Where were the books which prepared children for the coming world? Where were the books that he and his friends would want to give to their children? In 1934 he secured a contract to write a series of books for the radical publisher Martin Lawrence including two children’s books and a collection of short stories — Bows Against The Barons, Comrades For The Charter and The Unsleeping Sword.

Of the three, Comrades For The Charter is hardly known and The Unsleeping Sword, a collection of polemical short stories exploring a range of social ills, has disappeared both in print and from Trease’s biography.

But Bows Against The Barons, an explicitly Marxist retelling of the Robin Hood legend, was very different indeed. Although it initially did poorly in Britain, it was reprinted four times and sold very well indeed in the USSR. This was enough to enable Trease and his wife Marion to spend a year in the Soviet Union working and travelling.

Trease wrote fast because he always saw himself as a commercial writer and he followed the success of Bows Against The Barons with a number of children’s adventure stories including Mystery On The Moors and The Detectives Of The Dales, which in some ways anticipate Enid Blyton’s work and offer a much more radical view of England.

Alongside these were also two travel books for children, both published in 1937. Red Comet: A Tale Of Travel In The USSR has never been printed in Britain but was intended to show British children what the Soviet Union was really like through the adventures of two children accompanying a working class inventor to the USSR.

Missing From Home is about two middle-class children, a boy and a girl — because Trease insisted that girls could play their part too — who run away from their disinterested aunt and uncle.

Their journey through England leads to encounters with the reality of the job market. Hoping to be thought of as 16, they discover that prospective employers prefer younger and cheaper workers and they experience the cost of living, the poverty of the farmers and the appalling conditions in the factories. By the end of the book they are helping striking workers and have discovered that their own comfortable lives were supported by slum rents.

Over the next 10 years Trease produced a number of novels.

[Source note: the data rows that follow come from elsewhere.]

H 3.167 3.763 16.125
C 4.686 8.922 16.077
C 6.007 1.639 16.229
H 6.234 2.707 16.278
C 2.09 3.843 16.288
C 9.374 4.056 16.692
H 8.295 4.145 16.845
C 5.79 9.363 16.81
C 6.824 0.715 16.884
C 1.577 4.864 17.091
C 0.2 4.975 17.289
H 6.428 8.639 17.322
H 7.691 1.059 17.453
H 2.255 5.579 17.562
H -0.201 5.782 17.905

A slab (C18H18Mo30Si24), relaxed in rev-vdW-DF2 with the first 21 atoms held:
90
Lattice="10.0396 0 0 -0.743 10.012 0 0 0 27.5" pbc="T T F"
Si 9.141 0.834 6
Si 7.344 2.503 6
Si 5.547 4.172 6
Si 3.75 5.84 6
Si 1.953 7.509 6
Si 0.156 9.178 6
Mo 6.842 0.161 7.01
Mo 1.4 1.508 7.01
Mo 3.248 3.498 7.01
Mo 7.846 4.845 7.01
Mo -0.346 6.835 7.01
Mo 4.251 8.183 7.01
Si 4.121 0.834 7.129
Si 0.527 4.172 7.129
Si 6.973 7.509 7.129
Mo 8.93 2.409 8.058
Mo 5.758 2.597 8.058
Mo 5.335 5.746 8.058
Mo 2.164 5.935 8.058
Mo 1.741 9.083 8.058
Mo 8.61 9.272 8.058
Mo 5.002 0.016 9.43
Si 0.775 0.837 9.377
Si 7.467 0.834 9.378
Mo 3.239 1.652 9.431
Mo 1.407 3.353 9.434
Si 3.872 4.17 9.379
Si 7.221 4.171 9.377
Mo -0.355 4.989 9.433
Mo 7.853 6.69 9.429
Si 0.277 7.509 9.376
Si 3.627 7.508 9.377
Mo 6.091 8.327 9.43
Mo 8.947 2.428 10.731
Mo 5.74 2.577 10.725
Mo 5.35 5.761 10.726
Mo 2.143 5.913 10.725
Mo 1.757 9.103 10.725
Mo 8.594 9.257 10.723
Mo 6.84 0.156 11.735
Mo 1.399 1.509 11.735
Mo 3.243 3.492 11.738
Mo 7.846 4.848 11.731
Mo -0.349 6.833 11.73
Mo 4.255 8.185 11.733
Si 4.121 0.833 11.844
Si 6.975 7.508 11.839
Si 0.527 4.17 11.86
Si 1.957 7.515 12.745
Si 9.139 0.831 12.761
Si 7.34 2.504 12.755
Si 5.544 4.167 12.76
Si 3.744 5.839 12.752
Si 0.15 9.173 12.757
H 5.913 6.899 14.595
H 2.851 0.855 14.739
H 5.201 1.59 15.073
H 7.72 8.519 15.113
H 8.677 5.11 15.241
C 3.497 0.311 15.433
H 0.661 6.538 15.41
C 9.643 4.659 15.479
C 6.475 6.804 15.528
C 4.817 0.725 15.622
H 8.846 2.659 15.647
C 0.743 5.461 15.575
C 9.741 3.285 15.707
C 7.486 7.721 15.824
C 1.98 4.891 15.884
C 0.937 2.713 16.017
H 2.867 5.526 15.961
H 1.225 8.898 15.976
C 2.078 3.514 16.102
C 2.261 9.217 16.126
H 1.013 1.639 16.199
H 5.379 5.065 16.189
H 3.042 3.062 16.344
C 6.166 5.785 16.429
C 5.644 0.031 16.506
H 6.68 0.346 16.649
C 8.18 7.625 17.031
C 3.089 8.521 17.011
C 4.409 8.935 17.2
H 8.969 8.343 17.269
C 6.863 5.686 17.635
H 2.705 7.655 17.553
C 7.868 6.608 17.937
H 5.063 8.385 17.88
H 6.627 4.886 18.339
H 8.416 6.528 18.877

Some were for adults such as North Sea Spy in which two friends prevent a submarine sinking an aid ship to Spain and Black Night Red Morning, written while Trease was in the army education corps, which is a spy thriller set in wartime Kiev.

But the strength of his voice was emerging in the children’s historical novels he continued to write.

In 1940 he published Cue For Treason, a spy story set in Tudor England in which the cause of unrest is the enclosures and the growing powers of the landed gentry.And in 1942 he published The Grey Adventurer, the first of what would become a sequence of books about the English Commonwealth.

He wrote Trumpets In The West at the very end of the second world war when he was surrounded by arguments about what the future election would bring and the possibilities of socialism.

It tells of an ordinary boy caught up in the political arguments of 1685-3 — one inglorious revolution representing a much hoped for more glorious one. When Trease died in 1997, 100 of his books had been published. Reading the still in print Cue For Treason today it is hard to believe that this book was once a radical revision of English history.

Writers such as Rosemary Sutcliffe and Henry Treece followed Trease’s footsteps in the 1960s, when EP Thompson wrote The Making of The English Working Class and Christopher Hill The World Turned Upside Down.

In schools, the Schools Council history curriculums of the 1970s and 1980s could have come straight out of the ideals Trease put in his books: history from below, history as argued for by the participating working man and woman.